Computed identifiers
Channel ID
The channel_id
(uuid hex str) property is an important identifier that:
Is used in the “wire format” between
ricecooker
and Kolibri StudioAppears as part of URLs on both Kolibri Studio and Kolibri
Determines the filename for the channel sqlite3 database file that Kolibri imports from Kolibri Studio, from local storage, or from other Kolibri devices via peer-to-peer content import.
To compute the channel_id
, you need to know the channel’s source_domain
(a.k.a. channel_info['CHANNEL_SOURCE_DOMAIN']
)
and the channel’s source_id
(a.k.a channel_info['CHANNEL_SOURCE_ID']
):
import uuid
domain_namespace = uuid.uuid5(uuid.NAMESPACE_DNS, source_domain)

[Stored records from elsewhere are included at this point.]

Simulation summary

Ca2TiVN4 in P4mm, double counting: fixed, bands: pbesol, kelvin: 600 | PBEsol+DMFT at 600 K with a fixed double counting, paramagnetic | paramagnet's gap by DMFT 0.0 eV | mass enhancement by DMFT 3.15 | electronic heat capacity coefficient γ by DMFT, per formula unit 26.4 mJ/(mol K²) | paramagnet's largest lasting local moment along one axis by DMFT 0.78 μB | largest instantaneous local moment along one axis by DMFT 1.69 μB
hexagonal Y-Co-Al compound YCo3Al2 in P6/mmm | DFT-PBEsol (remark: the magnetic order is undecided) | largest atomic moment 0.56 μB | magnetisation 0.00 T | size of the spin polarisation at Fermi level 0.00 % | lead of parallel spins over the best other order -1 meV per magnetic atom
triclinic GaCrGeS5 in P-1 | r2SCAN+rVV10 | volume 20.7 Å³ per atom
triclinic chromium hafnium oxide CrHfO5 in P-1 | r2SCAN+rVV10 | formation energy -2.64 eV per atom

Computed values

Crystal & Symmetry & System & experiment & Theory & Calculated E_gap [eV] \\
\hline
AsCa4O3Rb & P-6m2 & [0001] axis strained uniaxially by +0.8% & - & PBE & 1.32 \\
Ge2O6Ti & C222 & - & - & PBE0 & 6.47 \\
rock-salt InAs & Fm-3m & - & InAs (phase not stated): band gap = 0.36 eV (300 K, thermal band gap) & r²SCAN+SOC & 0.00 \\
yttrium oxide (Y2O3) & R-3c & (0001) in-plane biaxial strain of -1.5% & unstrained Y2O3 (cubic, Ia-3): band gap = 5.6 eV & PBEsol & 4.56 \\
spinel iron indium sulfide & - & ferromagnetic & FeIn2S4 (alloy, Fd-3m): band gap = 1.46 eV (20 K, optical transmission) & PBE & 0.00 \\
Al4Cu3Ti7 & P4mm & (001) plane strained biaxially by -3%, remaining dimensions unchanged & - & PBE & 0.00 \\
C8Si7Ti & P3m1 & (0001) in-plane biaxial strain of -3% & - & LDA & 0.48 \\
Sc2GaAlO6 & P-6m2 & - & - & PBEsol & 3.19 \\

DFT results

| Formula | System | Theory | Remark | Result |
|---|---|---|---|---|
| amorphous SiO2 surface at a coverage of 4.1 OH per nm² | F atom (in F3W; bonded to W; accepting an H bond from O; one of 3 alike) of the adsorbed product of the step O-H* + (O)2WF4* → (O)3WF3* + HF (earlier: WF6 binds at O-H and loses F as HF, then the grafted group loses F as HF to another O-H), at a coverage of 0.69/nm² | r²SCAN on r²SCAN+rVV10 geometries | one small patch, and a learned potential made the glass; the surface is metastable, as it has a lower form; the product may have lower forms | ground-state Bader charge of F -0.64 e; net Bader charge of the core-ionized fluorine atom, core-hole charge included 0.03 e; screening electrons gained by the adsorbate with the core hole (Bader count, which overstates charge transfer) 0.34; spread of the F 1s initial-state shifts across like atoms (highest minus lowest) 0.12 eV |
| Al2O3 (amorphous, 7.2 surface F per nm²) | F atom (bonded to Al of the surface) of intact adsorbed NF3, at a coverage of 0.90/nm² | r²SCAN on r²SCAN+rVV10 geometries | one small patch, and a learned potential made the glass; the surface is metastable, as it has a lower form; partly dissociated, with a bond stretched by over 18%; at best metastable, as a reacted form is lower; less sure, as electrons probably drifted into a level that the hole pulls down | net Bader charge of the core-ionized fluorine atom, core-hole charge included 0.04 e; screening electrons gained by the adsorbate with the core hole (Bader count, which overstates charge transfer) 0.38 |
| β-Si3N4(0001) with 6.0 NH2 and 6.0 NH per nm² | F atom (bonded to N of the surface) of reacted ClF3 (split into ClF2 (with no bond to the surface) and F (on N)), coverage 0.67 per nm² | r²SCAN on r²SCAN+rVV10 geometries | other products may be lower; less sure, as electrons probably drifted into a level that the hole pulls down | net Bader charge of the core-ionized fluorine atom, core-hole charge included 0.15 e; screening electrons gained by the adsorbate with the core hole (Bader count, which overstates charge transfer) 0.45 |
| m-HfO2 | nearest-neighbor F_O–Va_O pair, charge +1, on the O site with 4 Hf at 2.14 to 2.25 Å and the O site with 3 Hf at 2.04 to 2.14 Å, atom: F with 3 Hf at 2.15 to 2.28 Å and 6 O at 2.48 to 2.77 Å, part of the defect | r2SCAN | - | ground-state Bader charge of F -0.80 e |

First-principles data

α-aluminum oxide, C substituting for O complexed with Ga substituting for Al (CO–GaAl), charge -2, atom: Al with 3 O at 1.77 to 1.84 Å and 1 C at 1.99 Å, part of the defect | HSE06 ΔSCF on r2SCAN geometries (remark: such values missed their lab check, which had only other elements) | Al 2p binding energy shift with respect to the pristine bulk -1.44 eV
SiH$_4$ on the Si-terminated (021) facet of TiSi$_2$ in the C49 structure (axis convention a < c < b) | optB88-vdW//rev-vdW-DF2 (remark: the same calculation in rev-vdW-DF2 missed its lab check) | surface binding energy of the adsorbate, E$_b$ (negative if bound) -0.21 eV
NH$_3$ adsorbed on Ge(100)-(2×1) with one OH and one H per dimer, all OH on the same side of the row, molecular adsorbate, areal density 0.78 nm⁻² | r2SCAN+rVV10 | Bader net charge on the adsorbed molecule or its fragments 0.05 e | adsorption-induced vacuum level shift -0.10 eV
monoclinic HfO2 (P21/c), Ni on Hf's site, net spin 1 μB at charge +1 and 2 μB at charge 0 | DFT (r2SCAN) (remark: the same atoms are lower as another defect; the spin is unsure; a lower electronic state was found; such values missed their lab check) | Franck–Condon energy E$_{FC}$ in final charge state +1, from the ground-state geometry of initial charge state 0 0.76 eV | S$_{HR}$ in charge state +1, from the geometry of charge state 0 16 | energy of the effective phonon mode at charge +1, 1D configuration coordinate for the +1/0 transition 37 meV | Franck–Condon energy E$_{FC}$ in final charge state 0, from the ground-state geometry of initial charge state +1 0.92 eV | S$_{HR}$ in charge state 0, from the geometry of charge state +1 21 | energy of the effective phonon mode at charge 0, 1D configuration coordinate for the +1/0 transition 36 meV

TiGe₂O₆ (space group C2/c)
functional: r2SCAN+rVV10
magnetization M: 0.00 μB/atom

Ga₆Co₅Mn (space group Immm)
functional: r2SCAN
bulk elastic modulus: 165 GPa

Pd₅B (space group C2/m)
functional: r2SCAN
enthalpy of formation: -0.22 eV atom⁻¹

rock-salt NaCl (space group Fm-3m)
functional: HSE06
computed E_gap: 6.65 eV
measured: band gap 8.75 eV (at an uncertain temperature)

CoRu7 (space group P-6m2)
functional: r2SCAN
particle elongation (Gibbs–Wulff construction): 1
flatness of the equilibrium crystal shape: 1.07
weighted surface energy of the Wulff shape: 3.05 J m⁻²
formation energy of a 5-nanometer particle: 0.389 eV atom⁻¹
Wulff crystal sphericity: 0.96
proportion of the equilibrium crystal habit covered by {0001} faces: 12.7 %

CaSc2O4 (space group Pnma)
functional: r2SCAN+rVV10
magnetization M: 0.00 μB/atom

olivine-type Cd2GeO4 (space group Pnma)
functional: r2SCAN
mass density: 6.22 g cm⁻³
E_hull (compound itself excluded from the hull): -34 meV per atom
E_coh: 4.02 eV atom⁻¹
measured: density 6.4 g/cm³ (olivine, direct density measurement)

B2 ScIr (space group Pm-3m), (110) surface
functional: r2SCAN
remark: on (110), next to Ir and Sc
E_FS(H₂O dissociation, adjacent fragments, r²SCAN): -2.94 eV

SrLu2O4 (space group Pnma)
functional: r2SCAN
enthalpy of formation: -3.63 eV atom⁻¹

CdAg₂GeTe₃Se (space group P1)
functional: r2SCAN
mass density: 5.82 g cm⁻³
E_hull (compound itself excluded from the hull): 9 meV per atom
E_coh: 2.75 eV atom⁻¹

DyCsS₂ (space group P6₃/mmc)
functional: optB86b-vdW
enthalpy of formation: -1.99 eV atom⁻¹

Co₃MnGe₂ (space group P-3m1)
functional: r2SCAN, from the Fermi surface
directionally averaged Drude plasma energy: 4.50 eV

Ag₂₄NO₃₂P₇ (space group I23)
functional: r2SCANh
computed electronic band gap E_g with SOC included: 1.41 eV
mass density: 6.43 g cm⁻³
E_hull (compound itself excluded from the hull): 28 meV per atom

LiCuSe2 (space group P21/c)
functional: HSE06
computed E_g (direct): 1.52 eV
computed electronic band gap E_g with SOC included: 1.14 eV

AlLa₃C₃ (space group P2₁/c)
functional: r2SCAN
enthalpy of formation: -0.17 eV atom⁻¹

Ni₅MgAs₂ (space group Immm)
functional: r2SCAN
mass density: 7.37 g cm⁻³
E_hull (compound itself excluded from the hull): 41 meV per atom
E_coh: 4.09 eV atom⁻¹
electronic DOS g(E_F): 0.59 per eV per atom

zinc-blende ZnSe (space group F-43m)
functional: HSE06
computed E_g (direct): 2.47 eV
measured: band gap 2.82 eV (zincblende, direct)

TaAlBr₈ (space group Cmcm)
functional: DD-r2SCANH with spin-orbit coupling
DD-r2SCANH minimum direct gap minus fundamental gap: 0.05 eV

Ti₄C₃N (space group Pm-3m)
functional: r2SCAN
particle elongation (Gibbs–Wulff construction): 1
flatness of the equilibrium crystal shape: 1
weighted surface energy of the Wulff shape: 1.669 J m⁻²
formation energy of a 5-nanometer particle: -1.102 eV atom⁻¹

AuRb₄I₃ (space group Cmmm)
functional: r2SCAN+rVV10
enthalpy of formation: -1.31 eV atom⁻¹

Ca₂LiSi₃ (space group Pnnm)
functional: r2SCAN
shear modulus of elasticity: 39 GPa
Young's modulus (Y): 94 GPa

zinc-blende cadmium sulfide
functional: G0W0@r2SCAN (with r2SCAN's spin-orbit coupling added)
computed lowest direct G₀W₀ quasiparticle gap including SOC: 2.34 eV
computed energy difference between the lowest direct and fundamental quasiparticle gaps (G₀W₀ including spin–orbit coupling): 0.00 eV

WSn₇Ag₃₂Se₃₂ (space group Cm)
functional: r2SCAN+rVV10
bulk elastic modulus: 41 GPa

Be₂Si₂SbP₃ (space group C2)
functional: r2SCAN
V/N: 18.4 Å³/atom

{"formula": "Ti2HgC2", "sg": "P4mm, No. 99", "case": "-1.5% uniaxial strain along [110]", "xc": "PBEsol", "computed E_g [eV]": 0.00}
{"formula": "ordered Ta0.5Nb0.5Ru", "sg": "P4/mmm, No. 123", "xc": "PBE", "remark": "doubtful: it includes the strain energy of another functional's geometry", "formation energy from the elements [eV per atom]": -0.23}
{"formula": "MgZrRuGa", "sg": "F-43m, No. 216", "xc": "PBEsol", "unit-cell parameter a [Å]": 6.427, "ρ_calc [g/cc]": 7.163, "mean nearest-neighbour distance [Å]": 2.783}
{"formula": "ZrTa", "sg": "Cmmm, No. 65", "xc": "LDA", "computed E_g [eV]": 0.00}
Simulation summary

With r2SCAN-L, we obtain for molybdenum at the vanadium position in VZn7 (Fm-3m) (1 in 4) (remark: doubtful) an electronic DOS in a window of about ±0.4 eV centered on the Fermi energy of 0.354 states/eV per atom. Calculations on the (001) surface plane of Sr3Au2Ga4 (C2/m) (16.9 Å film) with HSE (remark: doubtful: it includes the strain energy of another functional's geometry) yield a surface energy per unit area of 0.48 J/m^2. Calculations on Ca substituting for La in La2AgF8 (C2/m) (1 in 6) with HSE yield an electronic DOS in a window of about ±0.4 eV centered on the Fermi energy of 0.160 states/eV per atom. With MACE-MPA-0+D3(BJ) (machine-learned potential), we obtain for CdMgZn4O6 (Cm) a heat of formation of -1.70 eV per atom. Calculations on Al substituting for Ge (next to 1 Ge and 3 P) in Ge3AsP2 (C2/m) (1 in 18) with r2SCAN+D3(BJ) yield a substitutional energy of -0.42 eV. Calculations on the (11-20) surface plane of InAl2PSb2 (P3m1) (10.7 Å film) with GGA-PBEsol yield an IP of 4.84 eV. With SG4, we obtain for the (11-20) surface plane of Ti2In2N (R-3m) (10.9 Å film) (remark: doubtful: it includes the strain energy of another functional's geometry) a surface energy per unit area of 1.48 J/m^2. With PET-OMat-S+D3(BJ) (machine-learned potential), we obtain for germanium at the antimony position in Ga2AlPSb2 (Cm) (1 in 10) a substitutional energy of 0.33 eV.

channel_id = uuid.uuid5(domain_namespace, source_id).hex
This above code snippet is useful if you know the source_domain
and source_id
and you want to determine the channel_id
without crating a ChannelNode
object.
The ChannelNode
class implements the following methods:
class ChannelNode(Node):
def get_domain_namespace(self):
return uuid.uuid5(uuid.NAMESPACE_DNS, self.source_domain)
def get_node_id(self):
return uuid.uuid5(self.get_domain_namespace(), self.source_id)
Given a channel object ch
, you can find its id using channel_id = ch.get_node_id().hex
.
Node IDs
Content nodes within the Kolibri ecosystem have the following identifiers:
source_id
(str): arbitrary string used to identify content item within the source website, e.g., the a database id or URL.node_id
(uuid): an identifier for the content node within the channel treecontent_id
(uuid): an identifier derived from the channel source_domain and the content node’ssource_id
used for tracking a user interactions with the content node (e.g. video watched, or exercise completed).
When a particular piece of content appears in multiple channels, or in different
places within a tree, the node_id
of each occurrence will be different, but the
content_id
of each item will be the same for all copies. In other words, the
content_id
keeps track of the “is identical to” information about content nodes.
See next section for more info about Content IDs.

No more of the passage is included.